Hank: But with six weeks to go, getting a perfect, uncracked fondant onto a cake larger than 10 inches in diameter was still mostly a disaster. With our work and traveling schedules, we really only had about two practice cakes left.
One night I flipped past the Food Network just as it was showing the making of a wedding cake at Disney World. There was a giant machine into which the cake decorators dropped globs of fondant the size of basketballs. At the other end, the fondant came out of the machine smoothly onto the cake, like a perfect linen bed sheet. I screamed at the television in a state of astonishment and revelation. A few nights later, I had a dream in which I solved our fondant problem by rolling it out between sheets of wax paper, which prevented the fondant from tearing while we lifted it from table to cake. This turned out to be not so brilliant in practice. The last night Linda and I tried fondant, it tore again, and we got angry at each other, and the cake we made looked like a Tiffany blue garbage bag cinched around a boulder. So we admitted defeat and decided instead to frost the ultimate cake with a pale blue buttercream. On the drive home, as I was coming around a curve, a layer of that bad fondant cake slid onto the floor. I left it in the dumpster behind my building. Throwing a whole cake in the trash is very Julianne Moore in "The Hours." It felt like hiding some dark, domestic secret.

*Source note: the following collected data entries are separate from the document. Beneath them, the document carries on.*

Relaxed structures: Ba3Gd4O9

One point defect at a time was put into Ba3Gd4O9: Gd vacancy (site 1 of 4); Gd vacancy (site 3 of 4). The perfect cell has 32 atoms. Its lattice was held, and the atoms relaxed.

Ba3Gd4O9 (R3), spin-polarized, relaxed in PBEsol:
{"group": "R3", "cell": {"a": 6.111, "c": 25.648}, "sites": [["Ba", "3a", 0, 0, 0.0016], ["Ba", "3a", 0, 0, 0.4261], ["Ba", "3a", 0, 0, 0.8337], ["Gd", "3a", 0, 0, 0.135], ["Gd", "3a", 0, 0, 0.2615], ["Gd", "3a", 0, 0, 0.5733], ["Gd", "3a", 0, 0, 0.6987], ["O", "9b", 0.0025, 0.5769, 0.4173], ["O", "9b", 0.0107, 0.4346, 0.8594], ["O", "9b", 0.0935, 0.3497, 0.305]]}

Ba3Gd4O9 (R3), spin-polarized, relaxed in r2SCAN:
{"group": "R3", "cell": {"a": 6.165, "c": 25.823}, "sites": [["Ba", "3a", 0, 0, 0.1662], ["Ba", "3a", 0, 0, 0.576], ["Ba", "3a", 0, 0, 0.9987], ["Gd", "3a", 0, 0, 0.3011], ["Gd", "3a", 0, 0, 0.4269], ["Gd", "3a", 0, 0, 0.7385], ["Gd", "3a", 0, 0, 0.8649], ["O", "9b", 0.0154, 0.4298, 0.0279], ["O", "9b", 0.0941, 0.7589, 0.9161], ["O", "9b", 0.1031, 0.3445, 0.4737]]}

A neutral Gd vacancy (site 1 of 4) in Ba3Gd4O9 (R3), 32-atom cell, spin-polarized, relaxed in PBEsol:
31
Lattice="3.0553 -5.292 0 -3.0553 -5.292 0 0 -3.528 -17.0989" pbc="T T T"
Ba 0 -3.528 -16.951
Ba 0 -10.584 -15.598
O 1.334 -8.638 -14.761
O -2.037 -7.42 -14.761
O 0.703 -5.11 -14.761
Gd 0 -3.528 -13.487
Ba 0 -7.056 -13.224
O -1.373 -9.122 -11.944
O 2.475 -7.212 -11.944
O -1.103 -4.834 -11.944
Gd 0 -10.584 -10.942
Gd 0 -3.528 -10.296
O -1.192 -9.385 -9.218
O 2.613 -6.924 -9.218
O -1.42 -4.859 -9.218
Ba 0 -7.056 -8.576
Gd 0 -10.584 -7.673
O 0.412 -8.816 -6.401
O -1.73 -6.533 -6.401
O 1.318 -5.819 -6.401
Ba 0 -3.528 -5.844
Gd 0 -7.056 -5.143
Ba 0 -10.584 -4.052
O 1.315 -8.262 -3.656
O -1.702 -7.591 -3.656
O 0.387 -5.315 -3.656
Gd 0 -7.056 -2.06
Gd 0 -3.528 -2.092
O -1.118 -8.591 -1.003
O 1.889 -7.257 -1.003
O -0.771 -5.32 -1.003

A neutral Gd vacancy (site 1 of 4) in Ba3Gd4O9 (R3), 32-atom cell, spin-polarized, relaxed in r2SCAN:
31
Lattice="3.0825 -5.339 0 -3.0825 -5.339 0 0 -3.5594 -17.2155" pbc="T T T"
Ba 0 -3.559 -17.081
Ba 0 -10.678 -15.718
O 1.35 -8.677 -14.872
O -2.025 -7.508 -14.872
O 0.675 -5.17 -14.872
Gd 0 -3.559 -13.58
Ba 0 -7.119 -13.273
O -1.387 -9.221 -12.041
O 2.514 -7.269 -12.041
O -1.127 -4.866 -12.041
Gd 0 -10.678 -11.003
Gd 0 -3.559 -10.36
O -1.209 -9.471 -9.291
O 2.642 -6.99 -9.291
O -1.433 -4.896 -9.291
Ba 0 -7.119 -8.632
Gd 0 -10.678 -7.711
O 0.426 -8.891 -6.446
O -1.748 -6.602 -6.446
O 1.321 -5.863 -6.446
Ba 0 -3.559 -5.895
Gd 0 -7.119 -5.184
Ba 0 -10.678 -4.056
O 1.321 -8.338 -3.668
O -1.716 -7.653 -3.668
O 0.396 -5.365 -3.668
Gd 0 -7.119 -2.08
Gd 0 -3.559 -2.099
O -1.126 -8.66 -1.002
O 1.898 -7.323 -1.002
O -0.772 -5.373 -1.002

A neutral Gd vacancy (site 3 of 4) in Ba3Gd4O9 (R3), 32-atom cell, spin-polarized, relaxed in PBEsol:
31
Lattice="3.0553 -5.292 0 -3.0553 -5.292 0 0 -3.528 -17.0989" pbc="T T T"
Ba 0 -3.528 -16.947
Gd 0 -7.056 -16.232
O 1.367 -8.26 -14.947
O -1.726 -7.638 -14.947
O 0.359 -5.27 -14.947
Ba 0 -10.584 -14.587
Gd 0 -3.528 -13.426
Ba 0 -7.056 -12.795
O -0.491 -12.207 -12.426
O 1.651 -10.198 -12.426
O -1.16 -9.347 -12.426
Gd 0 -10.584 -10.962
O -0.932 -9.311 -9.207
O 2.419 -6.736 -9.207
O -1.487 -5.121 -9.207
Ba 0 -7.056 -8.627
Gd 0 -10.584 -7.683
O 0.461 -8.848 -6.346
O -1.783 -6.56 -6.346
O 1.321 -5.76 -6.346
Ba 0 -3.528 -6.277
Gd 0 -7.056 -5.072
Ba 0 -10.584 -4.208
O -1.254 -8.263 -3.599
O 1.673 -7.539 -3.599
O -0.418 -5.366 -3.599
Gd 0 -3.528 -2.374
Gd 0 -7.056 -1.809
O -0.458 -5.182 -0.73
O 1.662 -3.098 -0.73
O -1.203 -2.304 -0.73

A neutral Gd vacancy (site 3 of 4) in Ba3Gd4O9 (R3), 32-atom cell, spin-polarized, relaxed in r2SCAN (doubtful):
31
Lattice="3.0825 -5.339 0 -3.0825 -5.339 0 0 -3.5594 -17.2155" pbc="T T T"
Ba 0 -3.559 -17.078
Gd 0 -7.119 -16.342
O 1.379 -8.341 -15.066
O -1.748 -7.701 -15.066
O 0.37 -5.314 -15.066
Ba 0 -10.678 -14.759
Gd 0 -3.559 -13.545
Ba 0 -7.119 -12.902
O -0.502 -12.32 -12.54
O 1.673 -10.292 -12.54
O -1.171 -9.422 -12.54
Gd 0 -10.678 -11.111
O -0.932 -9.439 -9.317
O 2.475 -6.766 -9.317
O -1.543 -5.152 -9.317
Ba 0 -7.119 -8.666
Gd 0 -10.678 -7.654
O 0.481 -8.916 -6.386
O -1.797 -6.636 -6.386
O 1.316 -5.804 -6.386
Ba 0 -3.559 -6.086
Gd 0 -7.119 -5.1
Ba 0 -10.678 -4.181
O -1.282 -8.353 -3.622
O 1.71 -7.612 -3.622
O -0.428 -5.391 -3.622
Gd 0 -3.559 -2.361
Gd 0 -7.119 -1.82
O -0.431 -5.241 -0.722
O 1.672 -3.092 -0.722
O -1.241 -2.345 -0.722

Relaxed structures: I41md TaP(101) on P63/mmc WSe2(0001)

2 cells of TaP(101) on 4 of WSe2(0001), with [010] along [11-20]; the film is strained by −0.5% and −3.3% in the plane and +1.6% along its normal. The learned potential PET-MAD placed the film on the substrate, for up to three pairs of terminations. DFT then relaxed up to 6 Å on each side of the interface, with the rest of the substrate held and the rest of the film rigid, and the same atoms of each slab alone.

The interface (16 P, 32 Se, 16 Ta and 16 W atoms), relaxed in r2SCAN+rVV10:
80
Lattice="3.2993 0 0 0 11.4292 0 0 0 51.2" pbc="T T F"
Se 1.656 0.946 6.701
Se 0.006 3.803 6.701
Se 1.656 6.66 6.701
Se 0.006 9.518 6.701
W 0.004 1.898 8.365
W 1.653 4.755 8.365
W 0.004 7.613 8.365
W 1.653 10.47 8.365
Se 1.653 0.945 10.025
Se 0.004 3.803 10.025
Se 1.653 6.66 10.025
Se 0.004 9.517 10.025
Se 0 1.905 13.341
Se 1.65 4.762 13.341
Se 0 7.619 13.341
Se 1.65 10.477 13.341
W 1.65 0.952 15.008
W 0 3.81 15.008
W 1.65 6.667 15.008
W 0 9.524 15.008
Se 0 1.905 16.674
Se 1.65 4.762 16.674
Se 0 7.619 16.674
Se 1.65 10.477 16.674
Se 1.65 0.952 19.883
Se 0 3.81 19.883
Se 1.65 6.667 19.883
Se 0 9.524 19.883
W 0 1.905 21.549
W 1.65 4.762 21.549
W 0 7.619 21.549
W 1.65 10.477 21.549
Se 1.65 0.952 23.215
Se 0 3.81 23.215
Se 1.65 6.667 23.215
Se 0 9.524 23.215
Se 3.267 7.586 26.425
Se 1.63 10.493 26.436
Se 3.297 1.873 26.503
Se 1.638 4.723 26.458
W 3.293 3.783 28.137
W 1.615 6.644 28.103
W 3.274 9.502 28.072
W 1.648 0.934 28.172
Se 1.629 10.419 29.748
Se 1.639 4.746 29.778
Se 3.255 7.62 29.762
Se 0.008 1.892 29.881
P 0.202 5.616 32.513
P 1.833 11.306 32.544
Ta 0.167 1.644 32.941
Ta 1.868 7.361 33.072
Ta 1.853 4.276 33.778
Ta 0.181 9.986 33.812
P 1.831 2.022 34.79
P 0.205 7.75 34.854
P 0.196 4.647 35.637
P 1.838 10.373 35.66
Ta 0.187 0.717 36.194
Ta 1.847 6.42 36.2
Ta 1.843 3.322 36.969
Ta 0.191 9.044 36.993
P 1.841 1.093 38.08
P 0.192 6.807 38.08
P 0.192 3.73 38.858
P 1.842 9.445 38.858
Ta 1.843 5.496 39.431
Ta 0.193 11.21 39.431
Ta 1.843 2.423 40.213
Ta 0.193 8.137 40.213
P 1.842 0.172 41.267
P 0.192 5.887 41.267
P 0.193 2.813 42.133
P 1.843 8.528 42.133
Ta 1.843 4.623 42.679
Ta 0.194 10.338 42.679
Ta 1.843 1.4 43.315
Ta 0.194 7.114 43.315
P 0.186 5.072 44.56
P 1.836 10.787 44.56

The strained slab of I41md TaP(101) alone (16 P and 16 Ta atoms), relaxed in r2SCAN+rVV10:
32
Lattice="3.2993 0 0 0 11.4292 0 0 0 25.6" pbc="T T F"
P 0.182 5.577 6.763
P 1.832 11.291 6.763
Ta 0.182 1.59 7.382
Ta 1.832 7.304 7.382
Ta 1.832 4.237 8.068
Ta 0.182 9.951 8.068
P 1.832 2.011 9.161
P 0.182 7.725 9.161
P 0.182 4.626 9.938
P 1.832 10.341 9.938
Ta 0.182 0.686 10.512
Ta 1.832 6.4 10.512
Ta 1.832 3.311 11.298
Ta 0.182 9.026 11.298
P 1.832 1.077 12.398
P 0.182 6.792 12.398
P 0.182 3.715 13.175
P 1.832 9.43 13.175
Ta 1.833 5.481 13.748
Ta 0.183 11.195 13.748
Ta 1.833 2.407 14.53
Ta 0.183 8.122 14.53
P 1.832 0.157 15.584
P 0.183 5.871 15.584
P 0.183 2.798 16.451
P 1.833 8.512 16.451
Ta 1.833 4.608 16.996
Ta 0.184 10.322 16.996
Ta 1.833 1.384 17.633
Ta 0.184 7.099 17.633
P 0.176 5.057 18.877
P 1.826 10.771 18.877

The interface (16 P, 32 Se, 16 Ta and 16 W atoms), relaxed in r2SCAN+rVV10:
80
Lattice="3.2993 0 0 0 11.4292 0 0 0 51.2" pbc="T T F"
Se 1.656 0.946 6.838
Se 0.006 3.803 6.838
Se 1.656 6.66 6.838
Se 0.006 9.518 6.838
W 0.004 1.898 8.502
W 1.653 4.755 8.502
W 0.004 7.613 8.502
W 1.653 10.47 8.502
Se 1.653 0.945 10.162
Se 0.004 3.803 10.162
Se 1.653 6.66 10.162
Se 0.004 9.517 10.162
Se 0 1.905 13.478
Se 1.65 4.762 13.478
Se 0 7.619 13.478
Se 1.65 10.477 13.478
W 1.65 0.952 15.144
W 0 3.81 15.144
W 1.65 6.667 15.144
W 0 9.524 15.144
Se 0 1.905 16.811
Se 1.65 4.762 16.811
Se 0 7.619 16.811
Se 1.65 10.477 16.811
Se 1.65 0.952 20.02
Se 0 3.81 20.02
Se 1.65 6.667 20.02
Se 0 9.524 20.02
W 0 1.905 21.686
W 1.65 4.762 21.686
W 0 7.619 21.686
W 1.65 10.477 21.686
Se 1.65 0.952 23.352
Se 0 3.81 23.352
Se 1.65 6.667 23.352
Se 0 9.524 23.352
Se 3.297 1.858 26.58
Se 1.654 4.706 26.584
Se 0.007 7.572 26.576
Se 1.65 10.423 26.582
W 1.646 0.898 28.241
W 1.658 6.614 28.238
W 0.003 3.758 28.255
W 0.001 9.473 28.252
Se 3.295 1.845 29.906
Se 1.654 4.716 29.917
Se 0.009 7.561 29.901
Se 1.65 10.428 29.917
P 0.916 3.31 32.829
P 2.563 9.024 32.827
P 0.915 0.124 33.513
P 2.564 5.839 33.509
Ta 2.558 1.923 34.116
Ta 0.922 7.638 34.117
Ta 0.92 4.561 34.883
Ta 2.559 10.274 34.883
P 0.913 2.317 36.001
P 2.566 8.032 36.001
P 2.566 4.937 36.803
P 0.913 10.652 36.803
Ta 2.564 0.992 37.374
Ta 0.916 6.706 37.374
Ta 0.915 3.621 38.158
Ta 2.564 9.336 38.158
P 0.915 1.377 39.252
P 2.565 7.092 39.252
P 2.565 3.951 40.039
P 0.915 9.665 40.039
Ta 2.566 0.028 40.554
Ta 0.916 5.742 40.554
Ta 0.916 2.672 41.432
Ta 2.566 8.387 41.432
P 0.916 0.382 42.364
P 2.566 6.096 42.364
P 2.565 3.059 43.421
P 0.915 8.774 43.421
Ta 0.915 4.933 43.777
Ta 2.565 10.647 43.777
Ta 0.913 1.49 44.438
Ta 2.562 7.205 44.438

The strained slab of I41md TaP(101) alone (16 P and 16 Ta atoms), relaxed in r2SCAN+rVV10:
32
Lattice="3.2993 0 0 0 11.4292 0 0 0 25.6" pbc="T T F"
P 0.915 3.336 6.992
P 2.564 9.05 6.992
P 0.915 0.131 7.708
P 2.564 5.845 7.708
Ta 2.564 1.935 8.289
Ta 0.915 7.649 8.289
Ta 0.915 4.559 9.073
Ta 2.564 10.274 9.073
P 0.915 2.32 10.182
P 2.564 8.034 10.182
P 2.564 4.945 10.989
P 0.915 10.659 10.989
Ta 2.564 0.999 11.559
Ta 0.915 6.713 11.559
Ta 0.915 3.629 12.341
Ta 2.564 9.344 12.341
P 0.915 1.385 13.435
P 2.565 7.1 13.435
P 2.565 3.958 14.223
P 0.915 9.673 14.223
Ta 2.566 0.035 14.738
Ta 0.916 5.75 14.738
Ta 0.916 2.68 15.616
Ta 2.565 8.394 15.616
P 0.916 0.389 16.548
P 2.566 6.104 16.548
P 2.564 3.067 17.604
P 0.915 8.782 17.604
Ta 0.915 4.94 17.961
Ta 2.565 10.655 17.961
Ta 0.912 1.498 18.621
Ta 2.562 7.213 18.621
Relaxed crystal structures

Al2SiO5 (P-1), relaxed in r2SCAN:
{"group": "P-1", "cell": {"a": 7.126, "b": 7.851, "c": 5.572, "alpha": 89.97, "beta": 101.12, "gamma": 106}, "sites": [["Al", "2i", 0.3246, 0.704, 0.458], ["Al", "2i", 0.2972, 0.6988, 0.9504], ["Al", "2i", 0.0996, 0.3864, 0.6405], ["Al", "2i", 0.1115, 0.917, 0.1643], ["Si", "2i", 0.2963, 0.065, 0.7065], ["Si", "2i", 0.2912, 0.3316, 0.1894], ["O", "2i", 0.1094, 0.1468, 0.1289], ["O", "2i", 0.1223, 0.6849, 0.1808], ["O", "2i", 0.2751, 0.4546, 0.9549], ["O", "2i", 0.2833, 0.9354, 0.9352], ["O", "2i", 0.1086, 0.1524, 0.6669], ["O", "2i", 0.1215, 0.6307, 0.6392], ["O", "2i", 0.2823, 0.4453, 0.4289], ["O", "2i", 0.2911, 0.9467, 0.4656], ["O", "2i", 0.501, 0.2751, 0.2445], ["O", "2i", 0.5017, 0.2309, 0.7558]]}

HfB2O5 (P21/c), relaxed in PBEsol:
{"group": "P2_1/c", "cell": {"a": 4.377, "b": 6.9, "c": 8.964, "beta": 90.7}, "sites": [["Hf", "4e", 0.999, 0.1123, 0.3293], ["B", "4e", 0.4731, 0.2711, 0.0765], ["B", "4e", 0.5356, 0.4128, 0.3331], ["O", "4e", 0.2312, 0.4036, 0.0319], ["O", "4e", 0.6537, 0.278, 0.4452], ["O", "4e", 0.6966, 0.3448, 0.1918], ["O", "4e", 0.3291, 0.105, 0.1507], ["O", "4e", 0.2119, 0.4093, 0.3204]]}

Al2GeO5 (C2/c), relaxed in r2SCAN:
{"group": "C2/c", "cell": {"a": 9.491, "b": 4.831, "c": 6.77, "beta": 111.69}, "sites": [["Ge", "4a", 0, 0, 0], ["Al", "8f", 0.1318, 0.5111, 0.2216], ["O", "4e", 0, 0.2002, 0.25], ["O", "8f", 0.1871, 0.151, 0.6536], ["O", "8f", 0.4174, 0.1615, 0.0513]]}

Cr2GeO5 (C2/c), relaxed in r2SCAN:
{"group": "C2/c", "cell": {"a": 9.67, "b": 4.988, "c": 7.019, "beta": 112.16}, "sites": [["Ge", "4a", 0, 0, 0], ["Cr", "8f", 0.124, 0.5104, 0.2175], ["O", "4e", 0, 0.1873, 0.25], ["O", "8f", 0.1835, 0.1482, 0.6479], ["O", "8f", 0.4185, 0.171, 0.0494]]}

MnAl2O5 (C2/c), relaxed in r2SCAN:
{"group": "C2/c", "cell": {"a": 9.518, "b": 4.809, "c": 6.747, "beta": 111.57}, "sites": [["Mn", "4a", 0, 0, 0], ["Al", "8f", 0.1317, 0.5112, 0.2203], ["O", "4e", 0, 0.1997, 0.25], ["O", "8f", 0.1886, 0.1526, 0.6535], ["O", "8f", 0.4179, 0.1605, 0.0518]]}

Al2TiO5 (C2/c), relaxed in r2SCAN:
{"group": "C2/c", "cell": {"a": 9.548, "b": 4.908, "c": 6.871, "beta": 111.14}, "sites": [["Ti", "4a", 0, 0, 0], ["Al", "8f", 0.1308, 0.5081, 0.2175], ["O", "4e", 0, 0.2072, 0.25], ["O", "8f", 0.1916, 0.1574, 0.6589], ["O", "8f", 0.4168, 0.1554, 0.0548]]}

Sc2HfO5 (C2/c), relaxed in r2SCAN:
{"group": "C2/c", "cell": {"a": 10.765, "b": 5.348, "c": 7.378, "beta": 111.6}, "sites": [["Hf", "4a", 0, 0, 0], ["Sc", "8f", 0.1349, 0.4963, 0.2296], ["O", "4e", 0, 0.8053, 0.25], ["O", "8f", 0.1846, 0.1551, 0.1548], ["O", "8f", 0.0779, 0.6628, -0.0519]]}

Y2HfO5 (C2/c), relaxed in r2SCAN:
{"group": "C2/c", "cell": {"a": 11.598, "b": 5.391, "c": 7.452, "beta": 110.8}, "sites": [["Hf", "4a", 0, 0, 0], ["Y", "8f", 0.1656, 0.5379, 0.3161], ["O", "4e", 0, 0.8208, 0.25], ["O", "8f", 0.1594, 0.2286, 0.1144], ["O", "8f", 0.1225, 0.7263, 0.0077]]}

Be2TeO5 (C2/c), relaxed in r2SCAN:
{"group": "C2/c", "cell": {"a": 9.729, "b": 4.854, "c": 7.028, "beta": 109.75}, "sites": [["Te", "4a", 0, 0, 0], ["Be", "8f", 0.2742, 0.1644, 0.1573], ["O", "4e", 0, 0.174, 0.25], ["O", "8f", 0.191, 0.1393, 0.6523], ["O", "8f", 0.3811, 0.1993, 0.0257]]}

Al2GeO5 (P-1), relaxed in r2SCAN:
{"group": "P-1", "cell": {"a": 5.641, "b": 7.261, "c": 8.03, "alpha": 73.91, "beta": 89.86, "gamma": 78.86}, "sites": [["Al", "2i", 0.0446, 0.3177, 0.2971], ["Al", "2i", 0.1409, 0.9025, 0.3898], ["Al", "2i", 0.3392, 0.1078, 0.0885], ["Al", "2i", 0.4484, 0.7083, 0.6974], ["Ge", "2i", 0.2059, 0.7015, 0.066], ["Ge", "2i", 0.309, 0.2944, 0.6679], ["O", "2i", 0.048, 0.2918, 0.0597], ["O", "2i", 0.0583, 0.2833, 0.5475], ["O", "2i", 0.1367, 0.8826, 0.631], ["O", "2i", 0.1639, 0.8989, 0.159], ["O", "2i", 0.2519, 0.5117, 0.7326], ["O", "2i", 0.258, 0.4882, 0.2438], ["O", "2i", 0.3215, 0.1185, 0.3183], ["O", "2i", 0.3732, 0.1029, 0.8625], ["O", "2i", 0.4425, 0.7256, 0.4607], ["O", "2i", 0.4465, 0.7171, 0.9284]]}

Al2GeO5 (Pnma), relaxed in r2SCAN:
{"group": "Pbnm", "cell": {"a": 7.637, "b": 7.805, "c": 5.893}, "sites": [["Al", "4a", 0, 0, 0], ["Al", "4c", 0.1562, 0.3403, 0.25], ["Ge", "4c", 0.1444, 0.338, 0.75], ["O", "4c", 0.3591, 0.4184, 0.75], ["O", "4c", 0.3685, 0.4224, 0.25], ["O", "4c", 0.5065, -0.0027, 0.75], ["O", "8d", 0.1282, 0.2143, 0.4995]]}

MnAl2O5 (Cmcm), relaxed in r2SCAN:
{"group": "Cmcm", "cell": {"a": 3.635, "b": 9.231, "c": 9.301}, "sites": [["Al", "8f", 0, 0.1405, 0.062], ["Mn", "4c", 0, 0.8114, 0.25], ["O", "4c", 0, 0.2489, 0.25], ["O", "8f", 0, 0.0491, 0.6156], ["O", "8f", 0, 0.3134, 0.5753]]}

MnAl2O5 (Cc), relaxed in r2SCAN:
{"group": "Cc", "cell": {"a": 9.466, "b": 4.812, "c": 6.78, "beta": 111.45}, "sites": [["Al", "4a", 0, -0.0049, 0], ["Mn", "4a", 0.127, 0.5031, 0.2135], ["Al", "4a", 0.869, 0.4972, 0.7773], ["O", "4a", 0.0006, 0.1986, 0.2473], ["O", "4a", 0.1888, 0.1587, 0.6523], ["O", "4a", 0.8127, 0.8471, 0.3419], ["O", "4a", 0.4211, 0.1552, 0.0544], ["O", "4a", 0.5882, 0.8334, 0.948]]}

Linda: To hell with rolled fondant -- spackling the icing on is one of the most satisfying parts of cake-making. Creamy, smooth, shiny (all that butter).
* * *
Hank: With a week left before the wedding, Linda and I decided we didn't have another practice cake in us. We had this date with destiny. It was either going to happen or it wasn't. Amy and Steven came over on our next-to-last Cake Night, and brought us pizza and presents. We were supposed to give them their first sample of actual cake, but instead we frosted Styrofoam cakes with buttercream. I liked the look on Steven's face. I don't think he believed we'd actually ever made any cake.
A mixture of fear and confidence propelled us toward Saturday, the wedding day. On Wednesday night, we bought the rest of our ingredients and took inventory of our supplies. By now we'd spent about $1,500. We went over our refrigeration and transportation plans with military precision; I had already inspected the kitchen and met the manager at Sea Catch restaurant in Georgetown, where the reception would be held. Cake Night was about to become Cake Day.
Linda: Thursday and Friday, we took off from work. Day One, as always, was mixing and baking and making the frosting. We leisurely baked three chocolate and three yellow cakes, no griping, no rushing. We even went out for sushi while the layers cooled.
For the icing, we had two KitchenAids going, a new one (mine) and an old borrowed blue one. We could have used four. We had to mix and color the icing in several batches. We used a potent food coloring gel that stained fingers and tongues and off-white dining chair cushions. It was impossible to match our original barely cornflower blue, or match the batches against one another. The frosting I tried from one bowl tasted metallic, so I bent over the sink and spat and spat, and made some more.
Hank: While torting our 12-inch chocolate layer on Friday, I cut it crooked and we had to pronounce it dead. We immediately went into rescue mode. Within minutes, we were mixing batter for a new layer. We were so serious, so efficient, and it was at this moment that I finally realized we were going to pull this whole thing off.